During Samuel Nicol's visit, the main problem we have studied is how to manage company inspections to deter these companies from adopting dangerous behaviors. This was modeled as a particular Stackelberg game, where $N$ companies benefit from acting badly as long as they are not caught by inspections, and where 1 government agency has to decide which companies to inspect given a limited budget. The expected result is a stochastic strategy (randomly deciding which companies to inspect, with probabilities that depend on the benefits/losses of both types of players). We are working on exploiting particular features of this computationally complex problem to make it more tractable.

#### Solving decentralized stochastic control problems as continuous-state MDPs

Participants : Jilles Dibangoye, Olivier Buffet, François Charpillet.

External collaborators: Christopher Amato (MIT).

Decentralized partially observable Markov decision processes (DEC-POMDPs) are rich models for cooperative decision-making under uncertainty, but are often intractable to solve optimally (NEXP-complete), even using efficient heuristic search algorithms.

State-of-the-art approaches relied on turning a Dec-POMDP into an equivalent deterministic MDP —whose actions at time $t$ correspond to a vector containing one decision rules (/instantaneous policy) per agent— typically solved using a heuristic search algorithm inspired by A*. In recent work (IJCAI'13), we have identified a sufficient statistic of this MDP —an occupancy state, i.e., a probability distribution over possible states and joint histories of the agents— and demonstrated that the value function was piecewise-linear and convex with respect to this statistic.
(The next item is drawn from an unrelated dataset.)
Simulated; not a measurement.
{"material": "amorphous Si₂₁Ge₈Te₅₂Se₁₉", "family": "selector and phase-change alloys", "design": {"base": "Te", "second": "Ge", "second_percent": 8, "third": "Se", "third_percent": 19, "fourth": "Si", "fourth_percent": 21}, "nominal_atomic_percent": {"Ge": 8.0, "Se": 19.0, "Si": 21.0, "Te": 52.0}, "method": "One cell of this glass, which learned potentials quenched from the melt and DFT then relaxed. One cell's values scatter about the glass's. The melts were cooled under a load, which was chosen to bring six trial glasses near their measured densities. So fast a quench leaves more disorder than a real glass has, and the composition may really crystallise or unmix. VASP then calculated the cells in r²SCAN+rVV10 at one k-point, without spin. A cell counts as relaxed if no force is over 0.15 eV/Å. A learned potential proposes how the ions follow a strain or a field, and directions in which it slides are pinned. That can leave one cell's modulus a fifth too high. The moduli are Voigt's averages, an upper bound. Neighbours are counted within 0.4 Å of the sum of their covalent radii but not across four-membered rings, and their means are over the atoms. The mean bond length averages each kind of bond's median. The formation energy is from the elements' crystals and molecules, whose runs had their own cutoff and k-meshes, with no correction. The electrons' responses are plain r²SCAN's. The spectrum is of independent electrons on a finer mesh, with the empty bands raised by HSE06's shift. Tauc's line is fitted where α is 100,000 to 400,000 per cm. The index is at 1550 nm, from that spectrum alone. The index leaves out the defects' absorption, below the Tauc gap or under 0.25 eV in r²SCAN. A nearly gapless cell's index can be a fifth from the others'.", "check_against_measurements": {"summary": "Against measurements on chalcogenide films and glasses, this method's mean error, and its root-mean-square error in a change, were: density 3% low and 4% (32 cases, and 1 with no value); Young's modulus 14% low and 20% (32 cases); index 7% high and 11% (18 cases); dielectric constant κ 4% high and 24% (8 cases, and 2 with no value); Tauc gap 22% low and 29% (27 cases). Over amorphous materials of all sorts, they were 1% high and 2% for 50 bond lengths, and 1% high and 13% for 53 coordination numbers. Between like materials the Tauc gap did no better than predicting no change. There were too few cases to judge dielectric constant κ. No formation energy or thermal conductivity was compared.", "properties": {"density": {"bar": "met", "least_change_taken_as_resolved": "10%"}, "Young's modulus": {"bar": "missed, with an error in a change of 20%, against a bar of 13% and 44% for predicting no change", "least_change_taken_as_resolved": "22%"}, "refractive index": {"bar": "missed, with an error in a change of 11%, against a bar of 3.5% and 22% for predicting no change", "least_change_taken_as_resolved": "13%"}, "mean bond length": {"bar": "missed, with an error in a change of 2.7% among films, against a bar of 2% and 22% for predicting no change", "least_change_taken_as_resolved": "4%"}, "mean coordination number": {"bar": "missed, with an error in a change of 13% (15% among films), against a bar of 10% and 69% for predicting no change", "least_change_taken_as_resolved": "17%"}}, "failed": {"Tauc gap, between like materials": "an error in a change of 29%, against a bar of 9% and 24% for predicting no change"}}, "atoms_in_the_cell": {"Ge": 8, "Se": 19, "Si": 21, "Te": 52}, "density_g_per_cm3": 4.711, "youngs_modulus_gpa": 24.588, "mean_coordination": 2.62, "mean_bond_length_angstrom": 2.527, "formation_energy_ev_per_atom": -0.084, "bulk_modulus_gpa": 17.282, "shear_modulus_gpa": 9.735, "failures": [], "structure_from_the_learned_potential": {"cubic_cell_side_angstrom": 14.886, "positions_angstrom": {"Ge": [[12.267, 2.585, 5.115], [8.145, 8.816, 6.269], [9.692, 13.544, 11.526], [8.693, 3.251, 2.63], [1.663, 12.86, 3.755], [9.814, 2.345, 4.671], [2.399, 12.775, 11.987], [9.312, 13.081, 3.119]], "Se": [[14.759, 12.627, 7.728], [4.399, 2.951, 9.83], [8.34, 1.472, 1.071], [0.892, 4.185, 12.156], [2.838, 12.606, 9.622], [0.226, 12.024, 12.761], [0.728, 9.809, 9.96], [1.326, 6.312, 5.975], [5.314, 9.777, 1.117], [0.377, 9.424, 6.592], [6.452, 1.947, 12.705], [5.226, 0.564, 3.194], [6.281, 13.376, 11.213], [0.819, 7.838, 12.828], [0.375, 5.574, 0.696], [12.326, 3.353, 10.732], [5.734, 13.781, 14.802], [10.344, 1.741, 13.133], [1.949, 14.738, 5.251]], "Si": [[6.232, 8.501, 14.338], [0.547, 8.107, 4.755], [4.19, 0.108, 1.182], [5.423, 14.802, 12.784], [14.417, 4.206, 10.29], [14.749, 5.85, 13.375], [6.846, 0.014, 9.539], [12.402, 1.534, 12.149], [14.003, 11.262, 6.07], [2.167, 8.998, 3.286], [3.2, 5.633, 4.877], [4.691, 2.752, 2.708], [13.549, 13.621, 13.165], [10.488, 2.125, 0.532], [2.927, 10.395, 10.145], [6.479, 2.166, 10.424], [0.232, 14.684, 6.782], [0.941, 7.637, 10.568], [14.362, 7.632, 1.275], [6.975, 9.906, 2.717], [10.231, 5.532, 6.768]], "Te": [[3.621, 6.972, 2.775], [13.862, 6.528, 9.459], [3.581, 10.508, 12.626], [10.825, 11.058, 3.701], [13.715, 2.755, 2.996], [9.95, 13.58, 0.552], [2.682, 3.281, 4.159], [11.675, 10.472, 6.756], [7.627, 7.755, 8.606], [6.075, 11.709, 7.904], [3.072, 6.607, 9.685], [8.328, 4.942, 12.577], [8.418, 3.747, 10.04], [13.304, 7.574, 3.547], [14.372, 1.101, 13.634], [3.782, 2.462, 0.376], [2.937, 0.355, 12.519], [10.203, 6.798, 8.96], [6.085, 8.536, 4.713], [6.807, 12.337, 3.322], [1.256, 0.772, 8.904], [8.184, 7.158, 0.157], [12.295, 12.131, 14.786], [12.282, 10.538, 9.592], [10.498, 4.539, 1.237], [9.665, 10.987, 10.323], [14.043, 12.083, 3.713], [8.609, 3.558, 6.643], [3.387, 10.945, 4.386], [8.989, 14.823, 5.091], [6.865, 10.018, 12.41], [9.289, 14.614, 9.1], [12.224, 5.914, 13.164], [12.682, 0.338, 6.402], [0.825, 3.416, 8.312], [9.81, 7.25, 4.969], [5.921, 5.973, 11.562], [4.382, 2.876, 7.267], [5.145, 5.501, 6.521], [4.163, 8.932, 8.514], [9.508, 9.047, 12.388], [5.59, 14.433, 7.398], [12.386, 14.145, 10.92], [8.622, 11.4, 6.774], [12.076, 0.737, 1.959], [9.272, 9.292, 1.828], [12.359, 8.219, 14.71], [1.996, 13.705, 1.273], [6.463, 4.536, 2.962], [4.462, 6.816, 13.705], [12.608, 4.738, 6.539], [1.126, 9.56, 1.066]]}}, "structure_relaxed_by_dft": {"cubic_cell_side_angstrom": 14.859, "positions_angstrom": {"Ge": [[12.278, 2.507, 4.995], [8.204, 8.695, 6.316], [9.772, 13.537, 11.567], [8.606, 3.252, 2.658], [1.579, 12.825, 3.782], [9.769, 2.401, 4.706], [2.433, 12.686, 11.938], [9.119, 13.567, 2.855]], "Se": [[0.244, 12.284, 7.344], [4.328, 2.969, 9.85], [8.261, 1.524, 1.028], [1.084, 4.186, 11.841], [2.842, 12.565, 9.557], [0.284, 11.964, 12.777], [0.725, 9.753, 9.66], [1.623, 6.66, 6.352], [5.363, 9.958, 1.248], [13.909, 9.013, 6.256], [6.39, 1.977, 12.81], [5.163, 0.681, 3.258], [6.42, 13.357, 11.288], [0.642, 7.891, 12.638], [0.701, 5.326, 0.358], [12.423, 3.35, 10.601], [5.785, 13.751, 14.857], [10.365, 2.091, 13.03], [1.829, 14.812, 5.125]], "Si": [[6.21, 8.572, 14.486], [0.435, 7.883, 4.815], [4.197, 0.077, 1.247], [5.471, 14.759, 12.833], [14.52, 4.135, 10.039], [14.831, 5.762, 13.106], [6.842, 0.081, 9.626], [12.416, 1.609, 12.121], [13.748, 11.249, 5.815], [1.986, 8.986, 3.434], [3.224, 5.7, 5.037], [4.532, 2.844, 2.739], [13.569, 13.577, 13.074], [10.416, 2.128, 0.496], [2.907, 10.318, 10.005], [6.396, 2.216, 10.531], [0.206, 14.514, 6.724], [0.965, 7.634, 10.415], [14.543, 7.207, 1.227], [7.0, 10.054, 2.867], [10.448, 5.654, 6.762]], "Te": [[3.53, 7.051, 2.906], [13.951, 6.45, 9.215], [3.559, 10.362, 12.501], [10.664, 11.592, 3.713], [13.702, 2.41, 2.82], [9.669, 13.483, 14.647], [2.513, 3.447, 4.18], [11.383, 11.576, 6.72], [7.737, 7.365, 8.536], [5.835, 11.637, 8.149], [3.208, 6.672, 9.794], [8.288, 4.956, 12.758], [8.303, 3.851, 10.191], [13.827, 6.351, 3.468], [14.375, 1.091, 13.607], [3.557, 2.384, 0.45], [2.989, 0.28, 12.494], [10.37, 6.774, 9.047], [6.174, 8.458, 4.7], [6.769, 12.449, 3.577], [1.197, 0.623, 8.866], [8.286, 7.363, 0.292], [11.999, 12.042, 14.4], [12.226, 10.824, 9.498], [10.511, 4.516, 1.361], [9.683, 10.968, 10.474], [13.916, 12.14, 3.465], [8.715, 3.802, 6.625], [3.136, 10.87, 4.669], [8.842, 0.054, 5.19], [6.807, 9.954, 12.433], [9.311, 14.772, 9.201], [12.3, 5.661, 13.049], [12.622, 0.301, 6.409], [0.919, 3.227, 8.072], [10.194, 7.518, 5.072], [5.855, 5.975, 11.783], [4.62, 2.739, 7.337], [5.227, 5.395, 6.595], [4.175, 8.93, 8.34], [9.482, 9.058, 12.693], [5.594, 14.388, 7.497], [12.394, 14.198, 10.866], [8.353, 11.255, 7.011], [11.946, 0.547, 1.803], [9.368, 9.579, 2.029], [12.454, 7.842, 14.784], [2.158, 13.411, 1.287], [6.372, 4.6, 2.887], [4.462, 6.826, 13.983], [12.753, 4.666, 6.43], [1.005, 9.383, 1.137]]}}, "run_times": ["melt and quench on a learned NEP in LAMMPS, and an anneal on PET-MAD-S 1.6, 6 runs (100 atoms): 646 to 673 s each on 4 vCPUs (Intel Xeon).", "r²SCAN+rVV10 relaxation in VASP, 6 runs (100 atoms): 385 to 1,511 s each on 16 vCPUs (AMD EPYC, Intel Xeon).", "r²SCAN response to a field in VASP, 3 runs (100 atoms): 1,312 to 2,817 s each on 16 vCPUs (AMD EPYC, Intel Xeon).", "r²SCAN+rVV10 force constants in VASP, 3 runs (100 atoms): 691 to 1,182 s each on 16 vCPUs (AMD EPYC, Intel Xeon).", "r²SCAN+rVV10 elastic constants in VASP, 6 runs (100 atoms): 851 to 1,386 s each on 16 vCPUs (AMD EPYC, Intel Xeon).", "HSE06 levels in VASP, 4 runs (100 atoms): 203 to 237 s each on 16 vCPUs (AMD EPYC).", "r²SCAN optical spectrum in VASP, 4 runs (100 atoms): 454 to 1,099 s each on 16 vCPUs (AMD EPYC, Intel Xeon).", "r²SCAN response to a field in VASP, with no result: 166 s on 16 vCPUs (AMD EPYC)."]}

This brings us in the same situation as POMDPs, allowing to generalize the value function from one occupancy state to another and to propose much faster algorithms (also using efficient compression methods).

This year, we have further progressed on this line of research.

• A journal paper has been submitted that presents the “occupancy MDP” approach in details.

• In the case of Network-Distributed POMDPs, a particular setting where the relations between agents follow a fixed network topology, we have shown that the value function could be decomposed additively with one value function per neighborhood. This work has been presented at AAMAS'2014 [12] , receiving the conference's best paper award.

• To further scale up the resolution of Dec-POMDPs, we have proposed multiple approximations techniques that can be combined and allow controlling error bounds. This work has been presented at ECML'2014 [13] .